The Organization of Petroleum Exporting Countries, which agreed to reduce output by 4 percent last month, may postpone further reduction plans at a meeting in Vienna as prices return close to US$50 a barrel.
"Fifty dollars a barrel is not the time to be expecting another cut in production," said Daniel Yergin, the chairman of Cambridge Energy Research Associates and Pulitzer-Prize winning author of The Prize: The Epic Quest for Oil, Money & Power. He spoke in an interview yesterday in Davos, Switzerland.
PHOTO: AFP
Ministers from Kuwait, holder of the OPEC presidency, the United Arab Emirates, Iran, Venezuela and Indonesia this week all said OPEC should maintain the current quotas. The Saudi oil minister, Ali al-Naimi, in Davos, yesterday declined to comment on prospects for the Jan. 30 Vienna meeting. The 11-member group pumps more than a third of the world's oil.
OPEC will gather after the output cuts and cold weather in Europe and the US caused New York oil to reach US$49.75 a barrel this week, up 44 percent from a year earlier. The International Monetary Fund in November lowered its forecast for world economic growth this year to 4 percent, from 4.3 percent, citing oil.
Crude oil for March delivery rose as much as 40 cents, or 0.8 percent, to US$49.18 a barrel in after-hours electronic trading on the New York Mercantile Exchange. It traded at US$48.92 a barrel at 12:21pm Singapore time.
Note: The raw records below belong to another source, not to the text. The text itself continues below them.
Simulation summary

amorphous Al2O3 surface with OH at an areal density of 7.2 nm⁻², In atom (bonded to 3 C, and to O of the surface) of intact adsorbed InMe3, adsorbed at an areal density of 0.90/nm²; PBEsol ΔSCF on r²SCAN+rVV10 geometries (remark: not checked against measurements; one small patch, and a learned potential made the glass; the surface is metastable, as it has a lower form; at best metastable, as a reacted form is lower; a bond of the surface opens); core-level In 3d5/2 binding-energy shift (relative to In bonded to 3 C in gaseous InMe3) -2.04 eV
amorphous indium gallium oxide with an atomic In:Ga ratio of 2:1, O atom (bonded to 1 In and 2 Ga; 3.93 Å from the defect) at interstitial H (charge -1; as a hydroxyl; nearest metals In at 2.4 Å, In at 2.5 Å, In at 2.6 Å, Ga at 2.8 Å and In at 3.1 Å); HSE06 on r²SCAN geometries (remark: such values missed their lab check; a learned potential made the glass; the structure isn't a minimum in HSE06; it may ionize in a larger cell; metals trap two of the electrons, and in HSE06 such forms are almost never as stable as charge +1); quadrupole coupling C_Q of ¹⁷O 4.33 MHz
H3PO4-aided Si-O hydrolysis step in aqueous etching of Al silicate (cluster model Si(OH)3-OAl(OH)2(H2O)), with 3 extra explicit water molecules and 1 M etchant, via an associative route; PBE0-D3(BJ)/SMD//B3LYP-D4 (remark: this method missed its lab check; includes the metal's uptake of water; the metal may hold too few waters; forms with a further bridge, which can be much lower, were left out); Gibbs energy of the reactant complex relative to the separated reactants (25 °C) -31.9 kJ/mol; Gibbs energy of the first transition state relative to the separated reactants (Si-O forms, 25 °C) 38.3 kJ/mol; Gibbs energy of the first intermediate relative to the separated reactants (adduct, 25 °C) 35.8 kJ/mol; Gibbs energy of the second intermediate relative to the separated reactants (adduct, 25 °C) 43.7 kJ/mol; Gibbs energy of the third transition state relative to the separated reactants (H transfer, 25 °C) 43.4 kJ/mol; Gibbs energy of the third intermediate relative to the separated reactants (adduct, 25 °C) 43.6 kJ/mol
hydroxylated (101) surface of α-cristobalite SiO2, 4.9 OH nm⁻², all single silanols, reaction O-SiMe3* + SiCl4 → O-SiCl3* + SiMe3Cl (inhibitor's displacement; following O-H* + SiMe3(NMe2) → O-SiMe3* + HNMe2; the grafted Si is bonded to one O of the surface), 1.63 nm² simulation cell; ωB97M-V//r²SCAN+rVV10 with a CCSD(T) cluster correction (remark: not checked against measurements); adsorption energy before reaction (negative if bound) -0.49 eV; reaction energy (from the separated reactants to the separated products) -0.18 eV; reaction energy (from the separated reactants to the adsorbed products, before desorption) -0.65 eV; desorption energy of the gaseous product 0.47 eV
GaAs(100)-(2×2), ending in As dimers with one H each, etch step *AsH + HF(g) → F (on 2 Ga) + *AsH-H (HF splitting its H-F bond), in-plane supercell area: 1.28 nm2; ωB97M-V//r²SCAN+rVV10 (remark: not checked against measurements); adsorption energy before reaction (negative if bound) -0.29 eV; reaction energy (from the separated reactants to the product) -0.23 eV
hydrogen-covered 2×1 silicon (001) surface, band of the Si-H stretch of SiH bonded to Ge and two Si (one mode per cell) at the reacting site after the step H* + H* → H2(g) (with one atom from each of two neighbouring top atoms that aren't dimerised (SiH-H and GeH-H); each site atom also has an outer H), slab model with a cell area of 2.4 nm²; DFT (PBEsol) (remark: the product may have lower forms); mean length of the stretching bonds 1.506 Å
amorphous In-Ga-Zn oxide (In:Ga:Zn = 5:1:6), O atom (bonded to 1 In and 3 Zn; 3.63 Å from the defect) at interstitial H (charge +1; as a hydroxyl; nearest metals Zn at 2.3 Å, Zn at 2.5 Å, In at 2.5 Å, In at 2.7 Å and In at 2.9 Å); HSE06 on r²SCAN geometries (remark: such values missed their lab check; a learned potential made the glass); quadrupole coupling C_Q of ¹⁷O 2.35 MHz
CH2NH2 adsorbed on Si-terminated NbSi2(10-12); rev-vdW-DF2; shortest bond from adsorbate C to surface Si 1.92 Å; shortest bond from adsorbate N to surface Nb 2.36 Å; C-H bond length within the adsorbate 1.10 Å; C-N bond length within the adsorbate 1.49 Å; N-H bond length within the adsorbate 1.03 Å
the reaction WOF4* + Si* → WOF3* + SiF* on Si-terminated tetragonal WSi2(112); r²SCAN+rVV10//rev-vdW-DF2 (remark: the same calculation in rev-vdW-DF2 missed its lab check); activation barrier from the separately adsorbed reactants 0.46 eV
the reaction [CH3][N]1[Si]2[N]([CH3])[C]12[CH3]* → cyclo[C(CH3)N(CH3)SiN(CH3)]* on Ru(10-11); harmonic transition-state theory on RPBE//rev-vdW-DF2 (remark: a bond is so stretched that an adsorbate may be little more than its pieces; the barrier may be far too high, as the path may not begin at the reactant's lowest pose; further bonds break past the saddle); log10 of the forward rate constant in s⁻¹ (200 °C) 9.3; log10 of the forward rate constant in s⁻¹ (300 °C) 10.1; log10 of the forward rate constant in s⁻¹ (400 °C) 10.6
ZnEt2 adsorbed on bare GaN(10-10), adsorbed without dissociation, 0.55/nm²; HSE06-D3//r²SCAN+rVV10 (remark: not checked against measurements; at best metastable, as a reacted form is lower in r2SCAN+rVV10); adsorption energy (negative if bound) -1.75 eV
gas-phase electron-impact dissociative ionization OBr2 + e⁻ → Br⁺ + BrO + 2e⁻; B2GP-PLYP-D3(BJ)//ωB97X-D3(BJ) (remark: not checked against measurements); thermochemical threshold energy at 0 K 12.99 eV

OPEC this month has lowered output by 800,000 barrels a day to 29.6 million a day, according to estimates from Geneva-based consultant PetroLogistics Ltd, which assesses supply by tracking tankers. OPEC forecasts that members need to pump 27.7 million barrels a day in the second quarter to meet demand, almost 2 million less than current output.
Kuwaiti oil minister and OPEC president Sheikh Hamad Fahd al-Sabah said the group may have to reduce output at its next meeting, in March in Iran, the state-run Kuwait News Agency said yesterday.
"The question is when do they act," said Roger Diwan, managing director at the Washington-based energy consultant PFC Energy.
He said a reduction of 1 million to 1.5 million barrels a day may come in the second quarter to balance supply and demand.
The group at the Vienna meeting may announce a supply cut that starts April 1, subject to a confirmation in March, Diwan said.
Iraqis go to the polls on the same day as the OPEC meeting for the first national elections since the US-led overthrow of former president Saddam Hussein. Car bombings and kidnappings targeting Iraqis participating in the election have increased in recent weeks.
Iraq's oil production averaged 2 million barrels a day last year.
"It doesn't look like the insurgents have any intention of stopping," said Adam Sieminski, an oil strategist at Deutsche Bank AG in London.
"In the short run, what the Iraqi government and oil ministry would like to do is just keep production somewhere in the range of 2 million to 2.5 million barrels a day," he said.